Our grasp of math begins in early childhood — long before we enter formal education and the pre-school or kindergarten classroom. Parents can count steps, compare big and small quantities, and find patterns in everyday activities (“car, car, truck, car”) such as a walk through a parking lot. Real world math is everywhere.
We caught up with Grace Harris, ’20, who combined her coursework and experience in both early childhood education and elementary education at Saint Vincent College, and asked her for some tips for parents facing a summer and possibly another school-year with young kids away from the classroom.
“The best part of parent-child interactions with real world math is that it gives parents a chance to model persistence,” Harris says. “Parents can show their child that even if math seems difficult at times, it’s best to keep trying and remain positive rather than simply give up. The real-world piece helps to make math concepts tangible. Students tend to work harder when they see why it is important to learn something.”
Harris, who completed her student-teaching at Baggaley Elementary School in the Greater Latrobe School District, will launch her teaching career as a fifth-grade teacher at Farmington Elementary School in Culpepper, Virginia.
She offers these ideas for parents to work on math during the course of their day, during the challenges of stay-at-home orders and beyond.
Objects Galore: Early childhood educators know that young kids come pre-wired to collect, stack and sort. Provide lots of objects that can be arranged by size, shape and color.
Get Moving: Kids naturally learn better when they are asked to move and think at the same time. Create tents, tunnels, blanket forts and other interactions that beg the question: Will she fit inside? How many will the tent hold? Sketch chalk circles to make a game of walking the neighborhood. How many big steps to the mailbox?
Explore Spaces. An important part of early childhood development is recognizing directions and other spatial senses. Playgrounds, for one, offer lots of up/down, left/right, straight or diagonal changes.

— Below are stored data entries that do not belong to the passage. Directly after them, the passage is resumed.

Relaxed surfaces of NaPt4Ga2 (P42/mnm)

Miller indices refer to the conventional cell with roughly a = 7.8 Å, c = 3.9 Å. A slab's termination, or an adsorbate's site, needn't be the most stable one. Unless it was free, the lattice is the bulk crystal's, which may come from another functional.

A (100) slab (16 Ga, 8 Na and 32 Pt atoms), relaxed in r2SCAN:
56
Lattice="7.7368 0 0 0 7.9572 0 0 0 30.2937" pbc="T T F"
Na 4.003 5.968 7.544
Pt 6.71 4.055 8.322
Pt 6.71 7.88 8.322
Pt 0.747 5.968 8.708
Pt 0.543 1.989 8.912
Ga 2.071 0.047 9.172
Ga 2.071 3.931 9.172
Ga 5.724 1.989 9.308
Ga 6.058 5.968 9.683
Pt 4.485 4.001 10.006
Pt 4.485 7.935 10.006
Pt 2.657 1.989 10.645
Pt 2.647 5.968 10.629
Na 7.702 0.109 11.313
Na 7.702 3.87 11.313
Pt 5.109 1.989 11.908
Pt 5.112 5.968 11.961
Pt 3.217 3.988 12.539
Pt 3.217 7.948 12.539
Ga 1.736 5.968 13.016
Ga 1.781 1.989 13.055
Ga 5.612 0.014 13.407
Ga 5.612 3.964 13.407
Pt 7.084 1.989 13.893
Pt 7.08 5.968 13.903
Pt 1.239 3.981 14.492
Pt 1.239 7.955 14.492
Na 3.855 5.968 15.132
Na 3.882 1.989 15.161
Pt 6.498 0.002 15.802
Pt 6.498 3.976 15.802
Pt 0.657 1.989 16.391
Pt 0.652 5.968 16.4
Ga 2.125 3.993 16.887
Ga 2.125 7.943 16.887
Ga 5.956 5.968 17.239
Ga 6.001 1.989 17.277
Pt 4.52 0.009 17.755
Pt 4.52 3.969 17.755
Pt 2.625 1.989 18.333
Pt 2.628 5.968 18.385
Na 0.035 4.087 18.98
Na 0.035 7.849 18.98
Pt 5.08 5.968 19.649
Pt 5.09 1.989 19.665
Pt 3.252 0.022 20.287
Pt 3.252 3.957 20.287
Ga 1.679 1.989 20.611
Ga 2.013 5.968 20.985
Ga 5.666 4.026 21.122
Ga 5.666 7.91 21.122
Pt 7.194 5.968 21.381
Pt 6.99 1.989 21.586
Pt 1.027 0.077 21.971
Pt 1.027 3.902 21.971
Na 3.734 1.989 22.75

A (100) slab (8 Ga, 4 Na and 16 Pt atoms), relaxed in r2SCAN with the first 12 atoms held:
28
Lattice="3.9786 0 0 0 7.7368 0 0 0 29.6465" pbc="T T F"
Pt 1.989 0.647 11.883
Ga 0 2.114 12.385
Ga 1.989 5.983 12.745
Pt 0 4.516 13.248
Pt 1.989 2.617 13.853
Na 0 0 14.5
Pt 1.989 5.12 15.147
Pt 0 3.221 15.751
Ga 1.989 1.754 16.254
Ga 0 5.623 16.614
Pt 1.989 7.09 17.117
Pt 0 1.251 17.721
Pt 1.989 4.863 7.683
Pt 0 3.262 8.266
Ga 1.989 1.782 8.521
Ga 0 5.831 8.741
Pt 1.989 7.111 9.398
Pt 0 1.196 9.981
Na 1.989 3.934 10.632
Pt 0 6.484 11.283
Na 1.989 3.876 18.316
Pt 0 6.508 19.007
Pt 1.989 0.612 19.693
Ga 0 2.151 20.042
Ga 1.989 5.917 20.463
Pt 0 4.534 20.919
Pt 1.989 2.791 21.385
Na 0 0.067 22.067

A (221) slab (20 Ga, 10 Na and 40 Pt atoms), relaxed in r2SCAN with the first 21 atoms held:
70
Lattice="10.9415 0 0 5.4708 9.6564 0 0 0 25.8804" pbc="T T F"
Pt 9.549 9.504 11.143
Pt 12.334 9.504 11.143
Ga 5.471 1.873 11.708
Na 10.942 6.557 11.918
Ga 10.942 1.585 12.128
Pt 9.549 3.61 12.693
Pt 12.334 3.61 12.693
Pt 2.308 0.968 13.024
Pt 8.633 0.968 13.024
Na 5.471 8.196 13.045
Ga 8.461 8.196 13.045
Ga 13.422 8.196 13.045
Pt 7.779 5.768 13.066
Pt 14.104 5.768 13.066
Pt 4.078 3.126 13.397
Pt 6.864 3.126 13.397
Ga 5.471 5.151 13.962
Na 5.471 0.179 14.172
Ga 10.942 4.863 14.382
Pt 9.549 6.889 14.947
Pt 12.334 6.889 14.947
Na 5.471 9.091 7.224
Ga 5.471 4.656 7.751
Pt 4.009 6.572 8.342
Pt 6.932 6.572 8.342
Na 5.471 1.612 8.489
Pt 3.214 3.979 8.518
Pt 7.728 3.979 8.518
Ga 2.607 1.53 8.562
Ga 8.334 1.53 8.562
Pt 8.546 8.758 8.618
Pt 13.337 8.758 8.618
Pt 9.595 6.14 8.899
Pt 12.289 6.14 8.899
Ga 10.942 8.26 9.351
Na 10.942 3.332 9.471
Ga 5.471 7.93 9.909
Pt 1.384 0.338 10.426
Pt 9.558 0.338 10.426
Pt 3.142 2.496 10.832
Pt 7.799 2.496 10.832
Ga 8.531 4.92 10.773
Ga 13.352 4.92 10.773
Pt 7.738 7.318 10.832
Pt 14.145 7.318 10.832
Na 5.471 4.928 10.852
Na 10.942 1.702 15.245
Pt 8.607 4.233 15.248
Pt 13.276 4.233 15.248
Pt 7.705 9.067 15.248
Pt 14.178 9.067 15.248
Ga 3.042 1.805 15.324
Ga 7.899 1.805 15.324
Pt 4.075 6.407 15.643
Pt 6.867 6.407 15.643
Ga 5.471 8.279 16.53
Na 5.471 3.448 16.664
Ga 10.942 8.166 16.724
Pt 4.135 0.644 17.2
Pt 6.807 0.644 17.2
Ga 8.103 5.267 17.503
Ga 13.78 5.267 17.503
Pt 8.565 7.692 17.451
Pt 13.318 7.692 17.451
Pt 2.266 2.819 17.584
Pt 8.675 2.819 17.584
Pt 1.484 0.242 17.714
Pt 9.457 0.242 17.714
Na 10.942 5.18 17.712
Ga 10.942 2.128 18.337

A (211) slab (16 Ga, 8 Na and 32 Pt atoms), relaxed in r2SCAN:
56
Lattice="8.6999 0 0 -3.6389 10.4849 0 0 0 24.3706" pbc="T T F"
Pt 2.156 9.995 7.488
Ga 4.385 1.507 7.63
Ga 0.116 1.457 7.902
Na 5.02 4.749 7.881
Pt 3.522 7.581 7.858
Pt 2.233 2.74 8.038
Pt 1.863 5.557 8.249
Na -1.208 9.912 8.246
Pt -0.225 3.856 8.395
Pt -0.781 6.497 8.626
Ga 1.21 8.026 8.673
Pt 6.555 1.78 8.921
Ga 5.713 7.638 8.947
Pt 4.465 9.889 9.023
Pt 3.955 2.029 10.046
Ga 2.621 4.177 10.151
Pt 1.772 10.032 10.232
Ga 6.868 3.865 10.307
Pt 0.373 5.168 10.755
Pt 6.479 6.284 10.937
Na 3.178 7.197 10.885
Pt -0.002 8.007 10.887
Na 0.726 1.976 10.965
Pt -2.584 9.062 11.091
Ga -0.42 10.441 11.356
Ga 3.919 10.207 11.529
Pt 4.726 4.238 11.555
Pt 6.149 1.827 11.705
Pt 2.154 4.403 12.666
Pt 3.576 1.993 12.816
Ga 0.745 6.509 12.842
Ga 5.084 6.275 13.015
Pt -1.452 7.653 13.28
Na -1.123 4.254 13.406
Pt -1.815 10.432 13.434
Pt 4.665 8.709 13.484
Na 1.485 9.519 13.486
Pt 7.929 1.063 13.616
Ga 1.434 2.366 14.064
Pt 2.892 6.684 14.139
Ga 5.681 2.053 14.219
Pt 4.348 4.201 14.325
Pt 0.199 6.826 15.348
Pt 1.747 4.45 15.449
Ga -1.049 9.077 15.424
Ga 3.454 8.69 15.697
Pt -3.255 10.219 15.744
Pt -0.172 2.374 15.976
Pt 6.439 0.674 16.122
Na 5.871 6.803 16.125
Pt 6.07 3.491 16.333
Na 3.282 1.482 16.49
Ga -0.513 4.774 16.469
Pt 1.142 9.135 16.512
Ga 3.918 4.724 16.741
Pt 2.507 6.72 16.883

A (110) slab (8 Ga, 4 Na and 16 Pt atoms), relaxed in r2SCAN with the first 8 atoms held:
28
Lattice="3.9786 0 0 0 10.9415 0 0 0 25.7615" pbc="T T F"
Pt 0 3.163 11.488
Pt 0 7.779 11.488
Na 0 0 12.881
Ga 1.989 2.481 12.881
Na 1.989 5.471 12.881
Ga 1.989 8.461 12.881
Pt 0 3.163 14.274
Pt 0 7.779 14.274
Ga 1.989 2.845 7.584
Na 1.989 10.63 7.628
Pt 0 2.308 8.801
Pt 0 8.597 8.892
Pt 1.989 6.948 9.714
Pt 1.989 4.083 9.794
Ga 0 10.923 9.91
Ga 0 5.522 10.082
Pt 1.989 1.395 10.565
Pt 1.989 9.568 10.575
Pt 1.989 1.398 15.228
Pt 1.989 9.579 15.202
Ga 0 5.466 15.301
Ga 0 0.048 15.995
Pt 1.989 4.076 16.045
Pt 1.989 6.86 16.038
Pt 0 2.448 16.854
Pt 0 8.596 16.916
Na 0 5.43 18.119
Ga 1.989 8.452 18.197

A (310) slab (20 Ga, 10 Na and 40 Pt atoms), relaxed in r2SCAN:
70
Lattice="3.9786 0 0 0 24.466 0 0 0 26.8253" pbc="T T F"
Ga 1.989 24.101 7.282
Pt 1.989 7.375 7.99
Ga 0 20.888 8.321
Ga 0 8.713 8.429
Pt 0 23.484 8.394
Na 1.989 14.532 8.499
Pt 0 17.598 8.487
Pt 1.989 19.39 8.502
Na 0 2.343 8.558
Pt 0 5.939 8.838
Pt 1.989 10.1 8.805
Pt 0 11.925 8.795
Pt 1.989 21.901 9.51
Ga 1.989 4.709 9.617
Ga 1.989 17.302 9.926
Pt 1.989 0.18 9.956
Pt 1.989 12.041 10.711
Ga 0 13.547 10.728
Pt 0 10.012 10.77
Pt 0 16.074 10.807
Na 1.989 7.441 10.936
Na 0 19.57 11.02
Pt 1.989 2.666 11.143
Ga 0 1.105 11.227
Pt 0 4.608 11.189
Pt 0 23.045 11.176
Pt 1.989 14.488 11.987
Ga 1.989 21.811 12.086
Ga 1.989 10.061 12.317
Pt 1.989 17.271 12.447
Pt 0 2.704 13.189
Pt 1.989 4.687 13.172
Ga 0 6.228 13.168
Pt 0 8.798 13.236
Na 1.989 0 13.413
Na 0 12.233 13.413
Pt 0 15.668 13.589
Pt 0 21.762 13.636
Ga 0 18.238 13.657
Pt 1.989 19.78 13.653
Pt 1.989 7.195 14.379
Ga 1.989 14.405 14.508
Ga 1.989 2.655 14.739
Pt 1.989 9.978 14.838
Pt 0 1.421 15.649
Pt 0 19.858 15.636
Ga 0 23.361 15.598
Pt 1.989 21.8 15.682
Na 0 4.897 15.805
Na 1.989 17.025 15.89
Pt 0 8.392 16.019
Ga 0 10.919 16.098
Pt 1.989 12.425 16.114
Pt 0 14.454 16.055
Ga 1.989 7.164 16.899
Pt 1.989 24.286 16.869
Ga 1.989 19.757 17.209
Pt 1.989 2.565 17.316
Pt 0 12.541 18.03
Pt 1.989 14.366 18.02
Pt 0 18.527 17.988
Pt 1.989 5.076 18.323
Pt 0 6.868 18.338
Na 1.989 9.934 18.326
Na 0 22.123 18.267
Pt 0 0.982 18.431
Ga 0 15.753 18.396
Ga 0 3.578 18.505
Pt 1.989 17.091 18.835
Ga 1.989 0.365 19.543

A (301) slab (20 Ga, 10 Na and 40 Pt atoms), relaxed in r2SCAN:
70
Lattice="7.7368 0 0 0 14.2239 0 0 0 25.6404" pbc="T T F"
Na 3.927 13.735 7.551
Ga 6.035 3.871 7.938
Na 0.499 8.963 7.917
Pt 6.485 1.442 8.032
Pt 5.084 8.546 7.958
Ga 5.774 10.858 8.116
Pt 4.515 5.776 8.505
Pt 7.049 12.962 8.558
Pt 0.67 3.338 8.684
Pt 3.207 10.48 8.683
Ga 2.038 5.387 8.978
Pt 1.104 0.671 9.102
Pt 2.826 7.765 9.106
Ga 1.646 12.362 9.135
Na 3.721 2.817 9.477
Ga 6.067 7.396 9.883
Ga 5.545 0.278 10.008
Pt 6.539 4.929 10.144
Pt 5.011 12.058 10.147
Pt 0.695 6.882 10.628
Pt 4.499 9.261 10.745
Pt 3.127 14.024 10.664
Pt 7.084 2.147 10.764
Pt 1.276 4.203 11.194
Ga 1.922 8.948 11.163
Pt 2.592 11.331 11.239
Ga 1.739 1.732 11.394
Na 3.843 6.243 11.659
Na 7.703 13.355 11.793
Ga 5.64 3.618 12.149
Ga 5.986 10.722 12.089
Pt 6.518 8.239 12.234
Pt 5.08 1.135 12.315
Pt 3.251 3.15 12.846
Pt 7.12 5.561 12.795
Pt 4.484 12.685 12.78
Pt 0.616 10.25 12.86
Pt 1.212 7.576 13.325
Pt 2.649 0.472 13.406
Ga 1.772 5.093 13.491
Ga 2.118 12.213 13.551
Na 3.835 9.58 13.847
Na 7.711 2.468 13.981
Ga 5.607 6.979 14.246
Pt 5.144 4.508 14.447
Pt 6.46 11.604 14.402
Ga 5.791 13.987 14.477
Pt 3.215 6.564 14.876
Pt 0.63 13.674 14.895
Pt 4.564 1.829 15.013
Pt 6.995 8.911 14.976
Pt 2.671 3.782 15.496
Pt 1.143 10.877 15.493
Ga 1.676 8.433 15.633
Ga 2.199 1.315 15.757
Na 7.589 5.894 16.164
Pt 6.694 0.946 16.534
Pt 4.972 8.04 16.538
Ga 5.514 10.573 16.505
Ga 5.907 3.324 16.662
Pt 4.538 5.373 16.956
Pt 7.076 12.455 16.958
Pt 0.646 2.935 17.135
Pt 3.181 9.973 17.082
Ga 1.906 12.077 17.525
Pt 2.617 7.269 17.608
Pt 1.215 0.165 17.682
Ga 2.167 4.84 17.702
Na 4.368 13.972 17.723
Na 0.059 9.2 18.089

How much water fills the cup? How many footprints equal the length of the garden hose? How does the bathroom scale change when two kids stand together as one?
Kids love to bring treasure home — whether it’s a collection of 3-dimensional rocks, sticks or leaves from a walk, or different shapes of dry pasta from a relative’s pantry.
Harris, who was active in the Early Childhood Education Club and Mathematics Club on campus, received the 2020 Award for Academic Excellence in early education, given to the major’s top graduating senior.
She encourages parents to experiment. “Math can be abstract so by using real objects or pictures, concepts can become more concrete for students,” she says. “I like to use games to make math more fun. Playing cards and dice are great for practicing different operations. I have also found different tic-tac-toe and bingo boards to practice anything from shapes to multiplication to fractions. Although math can be frustrating for some students (and parents), as students practice and are able to master skills and concepts, they should become more confident in their mathematical ability and be ready to face math problems with a positive outlook.”